The noble goose: those harbingers of fall flying in v-formation, the delicious stuff of Dickensian Christmas dinners, down comforters and a wonderful delicacy called schmaltz (rendered goose fat that can be spread on bread). Gourmet delicacy aside, the common goose is also a foul tempered beast who can single handedly take over your once peaceful garden, spreading goose turds and bad attitude like kudzu. They will hiss and charge at you when defending "their" territory and have proven dangerous to small children and pets. Now imagine a whole flock of the little darlings. There is hope, however.
  1. When Considering the Goose

    • Geese love your lawn. For them, dining on grass that you have thoughtfully clipped short for them is heaven. They can have dinner and a show at the same time, watching for predators while they eat due to the short grass. Your pool, fountain and bird bath offer clean water for them to drink. Last, but certainly not least, have you ever heard the expression, "it went through me like grass through a goose?" One goose can nibble your grass down to the dirt and leave behind copious amounts of green slime where your prize-winning lawn used to be.

    Keeping it Legal

    • The Migratory Bird Treaty Act of 1918 and the Migratory Bird Conservation Act of 1929 protect the Canada goose, which was thought extinct until the 1960s when a small population of them was discovered living in Minnesota. It is illegal to hunt, possess a whole or any other part of a goose (other than the obvious frozen goose you just picked up at the store). As much as you might want to help your resident flock on to their great reward, bear in mind that it's a felony in the United States. Resist the urge and read on.
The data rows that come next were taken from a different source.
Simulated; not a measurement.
{"formula": "Sr3Co2O5Cl2", "space_group": "Imm2", "property": "surface energy and band edges", "of": {"face": "(1 4 1)", "terminations": ["OCl (out of O2Cl), with Sr at 0.55 Å, Co at 1.31 Å and O at 1.79 Å beneath it as cut", "OCl, with Sr at 0.52 Å, Co at 1.30 Å, O (out of O2Cl) at 1.67 Å and SrO at 2.03 Å beneath it as cut"]}, "method": {"name": "r²SCAN+U (U = 2.3 eV on Co) on a slab", "program": "dft"}, "notes": ["The cut isn't flat, but goes round some atoms.", "The slab's two sides differ, so its energy and stress are their means, and any pair of numbers is in the order of the terminations.", "With a U, the d or f electrons at a face may have several states, and no other was sought.", "The slab is bare and stoichiometric. A learned potential (PET-OMat) chose its cut.", "The remaining notes are on the crystal's structure and ground state.", "In our tests on oxides, the gap in r²SCAN with a U missed measured ones by 0.5 eV on average, and was about as often too wide as too narrow.", "r²SCAN+U can choose the wrong magnetic order, or give one to a crystal that really has none.", "With a U, an order of the d orbitals can distort a crystal far more than it really does."], "caution": "Some of these results are doubtful; see the notes after them.", "values": {"mean_surface_energy_J_per_m2": null, "ionisation_energy_eV": null, "electron_affinity_eV": null}, "structure": {"cell": {"a": 4.075, "b": 23.987, "c": 3.76}, "sites": [["Sr", "2a", 0, 0, 0], ["Sr", "4d", 0, 0.1552, 0.0044], ["Co", "4d", 0, 0.4218, 0.0071], ["O", "2b", 0, 0.5, 0.973], ["O", "4d", 0, 0.0847, 0.5039], ["O", "4d", 0, 0.4076, 0.4985], ["Cl", "4d", 0, 0.2961, 0.0031]], "relaxed_in": "r²SCAN+U (U = 2.3 eV on Co)", "starting_structure": "a measured one from the Crystallography Open Database", "slab": {"atoms": 96, "thickness_A": 20.1, "surface_cell": {"a": 5.54, "b": 13.41, "gamma": 100.0}}}, "ground_state": {"method": "r²SCAN+U", "program": "dft", "energy_above_hull_meV_per_atom": 16, "magnetic_order": "antiferromagnetic"}, "notes_on_the_results": {"notes": ["Those differ slightly, which adds to the error of any difference between the runs, and can by itself fail a check.", "As cut, the slab has an electric field inside, from a polar cut or from charge that passes between its sides, and it wasn't relaxed. Another termination of this face needn't have one. Such a field tilts a slab's levels, and makes its energy depend on its thickness. So its figures are unreliable, and none is given as a value.", "The cut breaks 13.7 Sr–O (2.53 to 3.01 Å), 10.9 Sr–Cl (3.01 to 3.38 Å) and 5.5 Co–O (1.94 to 2.04 Å) bonds per nm², for the two new faces together.", "The remaining notes are on the crystal's structure and ground state.", "The crystal's relaxation began in space group I4/mmm with 12 atoms in the primitive cell, and didn't keep that symmetry."], "on_the_method": {"known_error": "None applies, since it gives no value."}}, "run_times": {"this_property": ["The learned potential PET-OMat, first guess at the structure, which DFT may not use (24 atoms): 9 s on 4 vCPUs (AMD EPYC).", "The learned potential PET-OMat, screening and relaxations of candidate slabs, 5 runs: from 86 s (at most 96 atoms, 1 face) to 6.8 min (at most 96 atoms, 11 faces) on 16 vCPUs (AMD EPYC), summing to 17 min.", "r²SCAN+U single point, with its SCF unconverged, 4 runs (spin-polarised, cell with vacuum): from 33 min to 55 min (both of those: 120 atoms, 6 k-points) on 32 vCPUs (Intel Xeon), summing to 2.7 h.", "r²SCAN+U single point, with its SCF unconverged, 2 runs (96 atoms, 8 k-points, spin-polarised, cell with vacuum): 2.5 to 6.2 h each on 16 vCPUs (Intel Xeon).", "r²SCAN+U single point, out of memory, 3 runs (spin-polarised, cell with vacuum): from 5 s (120 atoms, 6 k-points) to 8 s (96 atoms, 8 k-points) on 32 vCPUs, summing to 19 s.", "r²SCAN+U single point, 2 runs (spin-polarised, cell with vacuum): 27 min (96 atoms, 8 k-points) and 2.3 h (120 atoms, 6 k-points) on 32 vCPUs (Intel Xeon).", "r²SCAN+U single point, 12 runs (spin-polarised): from 11 s (24 atoms, 40 k-points) to 28 min (120 atoms, 6 k-points, cell with vacuum) on 16 vCPUs, summing to 75 min.", "r²SCAN+U single point (120 atoms, 35 k-points, spin-polarised, cell with vacuum): 86 min on 32 vCPUs (Intel Xeon).", "r²SCAN+U relaxation in a fixed cell, 7 runs (spin-polarised): from 55 s (24 atoms, 42 k-points, 6 steps) to 26 min (120 atoms, 6 k-points, cell with vacuum, 13 steps) on 16 vCPUs (Intel Xeon), summing to 62 min.", "r²SCAN+U single point with band energies, 3 runs (spin-polarised): from 10 s (24 atoms, 24 k-points, bands at 1 k-point) to 18 min (120 atoms, 6 k-points, bands at 17 k-points, cell with vacuum) on 16 vCPUs, summing to 29 min.", "HSE06 single point with band energies (24 atoms, 24 k-points, bands at 4 k-points, spin-polarised): 2.2 min on 16 vCPUs (Intel Xeon).", "HSE06 single point, with its SCF unconverged, 2 runs (72 atoms, 2 k-points, spin-polarised, cell with vacuum): 11 to 18 min each on 32 vCPUs (Intel Xeon).", "Together these used 424 vCPU-hours.", "These runs were for 6 cuts of its faces together."]}}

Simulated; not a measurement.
{"formula": "V6CrGa", "space_group": "Pm-3", "property": "relaxed structure and formation energy", "method": {"name": "r²SCAN", "program": "dft", "known_error": "On magnetic metals in our tests, it missed measured formation enthalpies by 0.08 eV per atom and volumes by 2% on average. Its competing phases and elements may have used any of our builds. Put on one zero, their energies agreed within 0.13 meV per atom in nine of ten, but about one magnetic run in fifty ended in another state."}, "notes": ["A learned potential took the relaxation's first steps, and DFT finished it. No distortion of lower symmetry was looked for, except any that an order of spins or orbitals brings, so the crystal may be unstable against one.", "The hull is built from a list of measured and predicted phases of these elements, in the same method. Most of those were relaxed by a learned potential and then loosely by DFT, which in a few left the potential's cell as it was.", "In our tests the cohesive energies of 22 transition metals missed by 0.4 eV per atom on average, and a compound carries its elements' errors in proportion.", "The states at the Fermi level are averaged over about 0.1 eV.", "The formation energy is relative to bcc V, antiferromagnetic bcc Cr and α-Ga.", "Our list of phases has no other structure of this formula, so none was compared.", "r²SCAN puts the magnetic metals Cr, Fe and Co too low in energy beside many of their compounds, so one that has been made can seem unstable, most of all where that element is among its competing phases. In our tests, the formation energies of CoSb, Co₂P, Zr₂Co, HfCo₂, FeGe, FeSi and Cr₃Si lay about 0.1 to 0.2 eV per atom above measured ones, but those of Pt's alloys with Cr or Fe (CrPt₃, FePt, FePt₃ and Fe₃Pt) lay about as far below.", "r²SCAN can give a metal moments that are too large, or that the real one lacks, and can choose the wrong order."], "values": {"formation_energy_eV_per_atom": -0.113, "energy_above_hull_meV_per_atom": 32, "cohesive_energy_eV_per_atom": 4.41, "band_gap_eV": 0.0, "states_at_fermi_level_per_eV_per_atom": 0.76, "unenhanced_sommerfeld_coefficient_mJ_per_K2_per_mol_of_atoms": 1.78, "density_g_per_cm3": 6.71, "volume_Å3_per_atom": 13.23, "magnetic_order": "ferrimagnetic", "kind_of_order_is_decided_in_this_method": true, "net_moment_μB_per_formula_unit": 0.14, "dimensions_of_bonding": 3, "is_polar": false, "nearest_neighbours_Å": {"V–V": 2.3, "V–Cr": 2.63, "V–Ga": 2.66}, "neighbours": {"V": "10 V (1 at 2.30, 1 at 2.43 and 8 at 2.90 Å), 2 Cr at 2.63 Å and 2 Ga at 2.66 Å", "Cr": "12 V at 2.63 Å [distorted icosahedron]", "Ga": "12 V at 2.66 Å [icosahedron]"}, "lowest_mixture_of_other_formulas": [{"formula": "V7Ga", "space_group": "F4_132", "share_of_atoms": 0.75, "formation_energy_eV_per_atom": -0.147, "structure_is_from": "our own calculations"}, {"formula": "V3Ga", "space_group": "Fm-3m", "share_of_atoms": 0.125, "formation_energy_eV_per_atom": -0.278, "structure_is_from": "our own calculations"}, {"formula": "Cr", "share_of_atoms": 0.125}], "energy_above_that_mixture_meV_per_atom": 32}, "structure": {"cell": {"a": 4.73}, "sites": [["V", "6f", 0.2429, 0, 0.5], ["Cr", "1a", 0, 0, 0], ["Ga", "1b", 0.5, 0.5, 0.5]], "relaxed_in": "r²SCAN", "before_relaxation": {"source": "a calculated one from the Open Quantum Materials Database", "space_group": "Pm-3", "cell": {"a": 4.713}, "sites": [["V", "6f", 0.2398, 0, 0.5], ["Cr", "1a", 0, 0, 0], ["Ga", "1b", 0.5, 0.5, 0.5]]}}, "notes_on_the_results": {"notes": ["The relaxed crystal is itself among the listed phases, one from OQMD."]}, "run_times": {"relaxation_and_ground_state": ["The learned potential PET-OMat, first guess at the structure, which DFT may not use (8 atoms): 11 s on 4 vCPUs (Intel Xeon).", "r²SCAN single point, 11 runs (8 atoms): from 7 s (432 k-points, light settings) to 33 s (432 k-points, spin-polarised, light settings) on 4 vCPUs (AMD EPYC), summing to 3.1 min.", "r²SCAN single point, 7 runs (16 atoms, spin-polarised): from 10 s (5×5×5 k-mesh, light settings) to 47 s (432 k-points) on 16 vCPUs (AMD EPYC), summing to 2.3 min.", "r²SCAN relaxation (8 atoms, 432 k-points, spin-polarised, 6 steps): 10 s on 16 vCPUs (AMD EPYC).", "r²SCAN single point, 2 runs (8 atoms, spin-polarised, light settings): 27 s (250 k-points) and 29 s (256 k-points) on 4 vCPUs (AMD EPYC).", "r²SCAN relaxation (16 atoms, 180 k-points, spin-polarised, 5 steps): 1.7 min on 16 vCPUs (AMD EPYC).", "r²SCAN single point with band energies (8 atoms, 864 k-points, bands at 121 k-points, spin-polarised): 11 s on 16 vCPUs (AMD EPYC).", "Together these used 86 vCPU-minutes."]}}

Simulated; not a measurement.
{"formula": "BiInS2", "space_group": "P3m1", "property": "relaxed structure and formation energy", "method": {"name": "r²SCAN+rVV10", "program": "dft", "known_error": "On layered crystals in our tests, it missed measured formation enthalpies by 0.08 eV per atom and volumes by 1.9% on average. Its competing phases and elements may have used any of our builds. Put on one zero, their energies agreed within 0.13 meV per atom in nine of ten, but about one magnetic run in fifty ended in another state."}, "notes": ["A learned potential took the relaxation's first steps, and DFT finished it. No distortion of lower symmetry was looked for, except any that an order of spins or orbitals brings, so the crystal may be unstable against one.", "The values with spin–orbit coupling rest on a further run, with no atom moved. All the others leave it out. In our tests on four compounds of Pb, formation energies lay 0.12 eV per atom below measured enthalpies on average without the coupling, and 0.03 below with it.", "The hull is built from a list of measured and predicted phases of these elements, in the same method. Most of those were relaxed by a learned potential and then loosely by DFT, which in a few left the potential's cell as it was.", "Without spin–orbit coupling, which lowers free atoms of Tl, Pb, Bi and Po, the cohesive energy is too high.", "A label such as S1 counts that element's sites, in the structure's order.", "The formation energy is relative to rhombohedral Bi, fcc In and orthorhombic S₈.", "Without spin–orbit coupling, the gap in r²SCAN+rVV10 of a compound of Pb, Bi or Po can be far wider than the real one, as it is in PbTe and Bi₂Te₃.", "With spin–orbit coupling a gap in r²SCAN+rVV10 is usually too narrow, so it needn't be nearer the real one than the gap without."], "structure": {"cell": {"a": 3.97, "c": 8.609}, "sites": [["Bi", "1a", 0, 0, 0], ["In", "1b", "1/3", "2/3", 0.4176], ["S", "1b", "1/3", "2/3", 0.8291], ["S", "1c", "2/3", "1/3", 0.2169]], "relaxed_in": "r²SCAN+rVV10", "before_relaxation": {"source": "a calculated one from the Alexandria database", "space_group": "P3m1", "cell": {"a": 4.048, "c": 8.631}, "sites": [["Bi", "1a", 0, 0, 0], ["In", "1b", "1/3", "2/3", 0.416], ["S", "1b", "1/3", "2/3", 0.8307], ["S", "1c", "2/3", "1/3", 0.2139]]}}, "values": {"formation_energy_eV_per_atom": -0.366, "energy_above_hull_meV_per_atom": 215, "cohesive_energy_eV_per_atom": 3.2, "band_gap_eV": 1.31, "gap_is_direct": false, "least_direct_gap_eV": 1.53, "density_g_per_cm3": 5.48, "volume_Å3_per_atom": 29.38, "magnetic_order": "none", "formation_energy_with_spin_orbit_eV_per_atom": -0.286, "band_gap_with_spin_orbit_eV": 0.84, "least_direct_gap_with_spin_orbit_eV": 0.86, "dimensions_of_bonding": 2, "is_polar": true, "nearest_neighbours_Å": {"Bi–S": 2.72, "In–S": 2.87}, "neighbours": {"Bi": "6 S (3 at 2.72 and 3 at 2.96 Å) [BiS₆ octahedron, angles 84 to 94°]", "In": "3 S at 2.87 Å [InS₃ trigonal pyramid]", "S1": "3 Bi at 2.72 Å", "S2": "3 In at 2.87 Å and 3 Bi at 2.96 Å"}, "shortest_distances_of_other_pairs_Å": {"Bi–Bi": 3.97, "In–In": 3.97}, "lowest_mixture_of_other_formulas": [{"formula": "Bi3In4S10", "space_group": "P1", "share_of_atoms": 0.531, "formation_energy_eV_per_atom": -0.64, "structure_is_from": "the Materials Project"}, {"formula": "In2S3", "space_group": "I4_1/amd", "share_of_atoms": 0.312, "formation_energy_eV_per_atom": -0.772, "structure_is_from": "the Materials Project"}, {"formula": "Bi", "share_of_atoms": 0.156}], "energy_above_that_mixture_meV_per_atom": 215}, "notes_on_the_results": {"notes": ["Through its 6 S, Bi shares edges with 6 Bi and 3 In, and corners with 3 In. Through its 3 S, In shares edges with 3 Bi, and corners with 3 Bi and 6 In (In–S–In 88°).", "The strongest bonds, judged by their lengths, form layers, and the shortest contact between those is In–S at 3.54 Å.", "Another structure of this formula, one from Alexandria in space group P2_1/m, lies 186 meV per atom below the crystal. That structure has a formation energy of −0.552 eV per atom and 26.4 Å³ per atom, and is listed with 8 atoms in its primitive cell. On its own mesh of k-points, that structure's gap is zero in r²SCAN+rVV10.", "No moments survive from a start with parallel spins.", "The band gap is indirect, from a point near k = (0.04, 0.04, 0) to a point near k = (0.5, 0, 0.4). The least direct gap lies at Γ. Here k is in the reciprocal axes of the conventional cell."]}, "run_times": {"relaxation_and_ground_state": ["The learned potential PET-MAD, first guess at the structure, which DFT may not use (4 atoms): 10 s on 4 vCPUs (Intel Xeon).", "r²SCAN+rVV10 single point, 2 runs (4 atoms): 3 s (75 k-points) and 15 s (72 k-points, spin-polarised) on 4 vCPUs (Intel Xeon).", "r²SCAN+rVV10 relaxation, 2 runs (4 atoms): 12 s (450 k-points, 6 steps) and 23 s (72 k-points, 8 steps) on 4 vCPUs (Intel Xeon).", "r²SCAN+rVV10 single point with band energies, 3 runs (4 atoms, 72 k-points): from 6 s (bands at 39 k-points) to 8 s (bands at 12 k-points) on 4 vCPUs, summing to 21 s.", "r²SCAN+rVV10+SOC single point with band energies (4 atoms, 75 k-points, bands at 11 k-points): 6 s on 4 vCPUs (Intel Xeon).", "r²SCAN+rVV10+SOC single point with band energies (4 atoms, 75 k-points, with a search for the band edges over many further k-points): 6 s on 16 vCPUs (Intel Xeon).", "Together these used 7.6 vCPU-minutes."]}}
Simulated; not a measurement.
{"formula": "CsC3N3Se3", "space_group": "C2/c", "property": "refractive index and optical absorption", "method": {"name": "r²SCAN+rVV10 by independent particles, moved to HSE06's gap, without excitons, local fields, phonons or spin–orbit coupling", "program": "dft", "known_error": "In our tests on 54 crystals with direct gaps over 1.2 eV, it missed the refractive index measured below the gap by 3% on average, while Abbe numbers were about a quarter too high, and absorption near the edge was often only half the measured."}, "notes": ["Local fields would lower the index and the absorption most for light polarised perpendicular to its layers. In our tests on four layered semiconductors, that index less the one within the layers was 0.2 to 0.6 too high, so a large birefringence may be half the real one, and a small one many times too small or of the wrong sign.", "The onsets share the error of HSE06's gap. In our tests on 150 semiconductors to which it gave 1 to 4 eV, HSE06 missed the measured gap by 0.3 eV on average, and was up to about 1 eV too narrow in ionic ones.", "Coordinates of k are in the reciprocal axes of the conventional cell.", "The remaining notes are on the crystal's structure and ground state.", "The gap in r²SCAN+rVV10 is typically 20 to 30% too narrow, by our tests."], "values": {"refractive_index_at_long_wavelengths": 2.23, "electronic_permittivity": 4.96, "refractive_index_at_589_nm": 2.65, "refractive_index_at_589_nm_by_polarisation": {"at 30° from c": 1.8, "along b": 2.17, "at 33° from a": 3.63}, "birefringence_at_long_wavelengths": 0.969, "birefringence_at_589_nm": 1.824, "abbe_number": null, "onset_of_direct_absorption_at_1_per_μm_eV": 2.39, "onset_above_band_gap_eV": 0.05, "onset_of_direct_absorption_at_10_per_μm_eV": 2.55, "direct_absorption_at_589_nm_per_μm": 0, "efficiency_of_an_ideal_solar_cell_0.5_μm_thick_by_direct_absorption_percent": 14.5}, "structure": {"cell": {"a": 7.797, "b": 22.32, "c": 5.199, "beta": 93.12}, "sites": [["Cs", "4e", 0, 0.2219, 0.25], ["C", "4e", 0, 0.639, 0.25], ["C", "8f", 0.2156, 0.1235, 0.8192], ["N", "4e", 0, 0.6911, 0.25], ["N", "8f", 0.2314, 0.1684, 0.7084], ["Se", "4e", 0, 0.5574, 0.25], ["Se", "8f", 0.1846, 0.0574, 0.0126]], "relaxed_in": "r²SCAN+rVV10", "starting_structure": "a calculated one from the Materials Project"}, "ground_state": {"method": "r²SCAN+rVV10", "program": "dft", "energy_above_hull_meV_per_atom": 400, "magnetic_order": "none"}, "notes_on_the_results": {"notes": ["Every transition is moved up by 0.62 eV, which makes the least direct gap 2.35 eV, as in HSE06. That is also its band gap, to within 0.02 eV.", "The transition across r²SCAN+rVV10's least direct gap, at a point near k = (0.12, 0.1, 0.45), is forbidden or nearly so: its Kane energy 2|p|²/m is under 0.01 eV. The first transition at that point whose mean Kane energy is 1 eV or more lies 0.14 eV higher.", "Some polarisation reaches 1 per μm at 2.37 eV, and at 2.83 eV all of them do, a spread of 0.46 eV. The first polarisation lies at 27° from a and the last at 31° from c, 83° apart.", "Up to 9 eV, the mean ε₂, smoothed by 0.1 eV, has peaks of 9.4 at 2.8 eV, 6.3 at 6.4 eV and 3.8 at 7.6 eV.", "The mean index rises by 1.3483 from 656 to 486 nm, for an Abbe number of 1.2, which doesn't count, since the crystal absorbs at or near those wavelengths.", "Sunlight (AM1.5G) offers 8.4 mA/cm² above the band gap of 2.34 eV, of which a film 500 nm thick on a mirror, with no reflection at its front, absorbs 7.7. With only the radiative loss of a perfect absorber with that gap, a film's efficiency would be 14.5%."]}, "run_times": {"this_property": ["HSE06 single point with band energies (20 atoms, 18 k-points, bands at 8 k-points): 32 s on 16 vCPUs (AMD EPYC).", "r²SCAN+rVV10 single point with independent-particle optics (20 atoms, 36 k-points, 169 bands, k·p interpolation between the k-points): 1.7 min on 4 vCPUs (AMD EPYC).", "r²SCAN+rVV10 single point with independent-particle optics (20 atoms, 36 k-points, 1 k-point for the optics, 34 empty bands): 21 s on 16 vCPUs (AMD EPYC).", "Together these used 21 vCPU-minutes."]}}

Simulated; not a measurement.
{"formula": "Se", "space_group": "P3_221", "property": "the electronic and static permittivities, Born charges and optical vibrations at Γ", "method": {"name": "the dielectric response, starting from the crystal as relaxed in r²SCAN+rVV10", "program": "our DFT code", "run_in": "r²SCAN+rVV10", "as_run": ["Our DFT code calculated the response to a field by perturbation theory in r²SCAN, and the vibrations at Γ from displacements in r²SCAN+rVV10, for the relaxed crystal."], "by_quantity": ["birefringence: r²SCAN, of the electrons alone, at long wavelengths; in size", "electronic permittivity: r²SCAN", "refractive index: r²SCAN, of the electrons alone, at long wavelengths"], "in_general": "Perturbation theory gives the electronic permittivity and, except in most magnets, the Born charges. Where it can't take the ground state's functional, another stands in. Harmonic vibrations give the ions' part. Against measurements, r²SCAN's electronic permittivity was typically 5% off (HSE06's 2%), at worst 31% high or 66% low, and the top frequency 3%. Across 120 crystals, r²SCAN's static permittivity was typically 4% off below 20, and 21% above. Our DFT code gives the electrons' response and force constants. A repeat uses VASP. Our own scripts take slopes where runs give only forces or Berry phases, impose symmetry and sum rules, find the modes, and apply Gonze and Lee's formulas.", "caveats": ["In our tests r²SCAN's ε∞ was 7% above measurement in GaAs, but 29% in Cu₂O, whose band edge has d states."]}, "notes": ["Our DFT code calculated the response to a field by perturbation theory in r²SCAN, and the vibrations at Γ from displacements in r²SCAN+rVV10, for the relaxed crystal."], "caution": "Some of these results are doubtful; see the notes after them.", "structure": {"cell": {"a": 4.296, "c": 5.037}, "sites": [["Se", "3a", 0.2284, 0, "2/3"]], "relaxed_in": "r²SCAN+rVV10", "starting_structure": "a measured one from the Crystallography Open Database"}, "values": {"electronic_permittivity": "10.74 (in r²SCAN)", "static_permittivity": 11.9, "refractive_index": "3.277 (in r²SCAN)", "birefringence": "0.777 (in r²SCAN)", "lowest_optical_vibration_at_Γ_in_cm⁻¹": 109, "highest_vibration_at_Γ_without_the_longitudinal_shift_in_cm⁻¹": 230, "highest_vibration_at_Γ_with_the_longitudinal_shift_in_cm⁻¹": 230}, "notes_on_the_results": {"notes": ["Electronic permittivity ε∞, with the ions held: 8.98 in the plane of a and b and 14.25 along c, with a mean of 10.74. Well below the gap and above the vibrations, the mean gives a refractive index of 3.277, and the birefringence is 0.777, with the higher index for a field along c. In r²SCAN, whose gaps are usually too narrow, the least direct gap is only 1.20 eV, so the index and the figures that follow from it may be too large. In our tests r²SCAN's ε∞ was 7% above measurement in GaAs, but 29% in Cu₂O, whose band edge has d states.", "Born charges in e, as means over directions: Se 0.00 (principal values −1.23, +0.36 and +0.88).", "Static permittivity, with the ions free and the cell held: 9.97 in the plane of a and b and 15.7 along c, with a mean of 11.9. Of the 1.14 that the ions add to the mean, 0.66 comes from the vibration at 144 cm⁻¹ (kinetic energy 100% Se) and 0.48 from that at 109 cm⁻¹ (100% Se). The polar vibrations' mean frequency, weighted by what each adds and taken over inverse squares, is 126 cm⁻¹.", "Optical vibrations at Γ, without the longitudinal shift, in cm⁻¹: 109*, 144* (×2), 222* (×2), 230. Those marked * are infrared-active. With the field that a long polar wave brings, the polar vibrations reach 222 cm⁻¹ at most, so the highest frequency is still the 230 of one that isn't polar."], "on_the_method": {"caveats": ["In r²SCAN, whose gaps are usually too narrow, the least direct gap is only 1.20 eV, so the index and the figures that follow from it may be too large."]}}, "run_times": {"this_calculation": ["Our DFT code, r²SCAN+rVV10 finite-difference Γ-point phonons with their ground state (3 atoms, 288 k-points): 20 s on 16 vCPUs (AMD EPYC).", "Our DFT code, r²SCAN DFPT permittivity and Born charges with their ground state (3 atoms, 288 k-points, 1,920-point non-uniform k-mesh for the field's response in a reduced basis): 75 s on 16 vCPUs (AMD EPYC).", "Together these used 25 vCPU-minutes."]}}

    Ways to Cook Their Goose

    • There are several homemade repellents that you can apply to the goose situation that can act as deterrents rather than dealing direct damage. Geese are not fond of things that flutter and move randomly; they view it as a threat. Tying balloons to various bits of lawn art and furniture can make the geese so uncomfortable that they head for greener pastures. Tying plastic grocery bags to stakes so they can flutter in the wind can have the same outcome. Consider investing in a complete series of all the country flags in the world and putting them up around your yard. The geese will beat feet as the colorful Niue flag waves a fond farewell.

    Get a Dog

    • Get a real big dog. While smaller dogs have their place in the laps and hearts of middle America, this situation calls for bringing in the big guns. Give him a cool name such as Cannibal or Kujo and cut him loose to bark his head off and run those pesky geese right off your property. Be careful that Killer doesn't actually hurt the geese; that could prove a serious liability, and you want to avoid being fined by the fish and game folks.

    Last Resort

    • If the flapping, shouting and polite requests that they relocate fall on deaf goosie ears, products that contain methyl anthranilate come in water-soluble, nontoxic sprays or powders for lawn and garden that spoils the taste of the food for the geese, causing them to seek other dining options. It is fairly expensive and needs to be reapplied regularly, so weigh the cost against just how badly you want the geese to get gone. As a last ditch effort, perhaps you could persuade the military to turn the Active Denial System "pain ray" on the geese in your yard. They're already discussing using it on geese flocks that present a potential hazard at airports by flying into airplane engines. What's one more goose?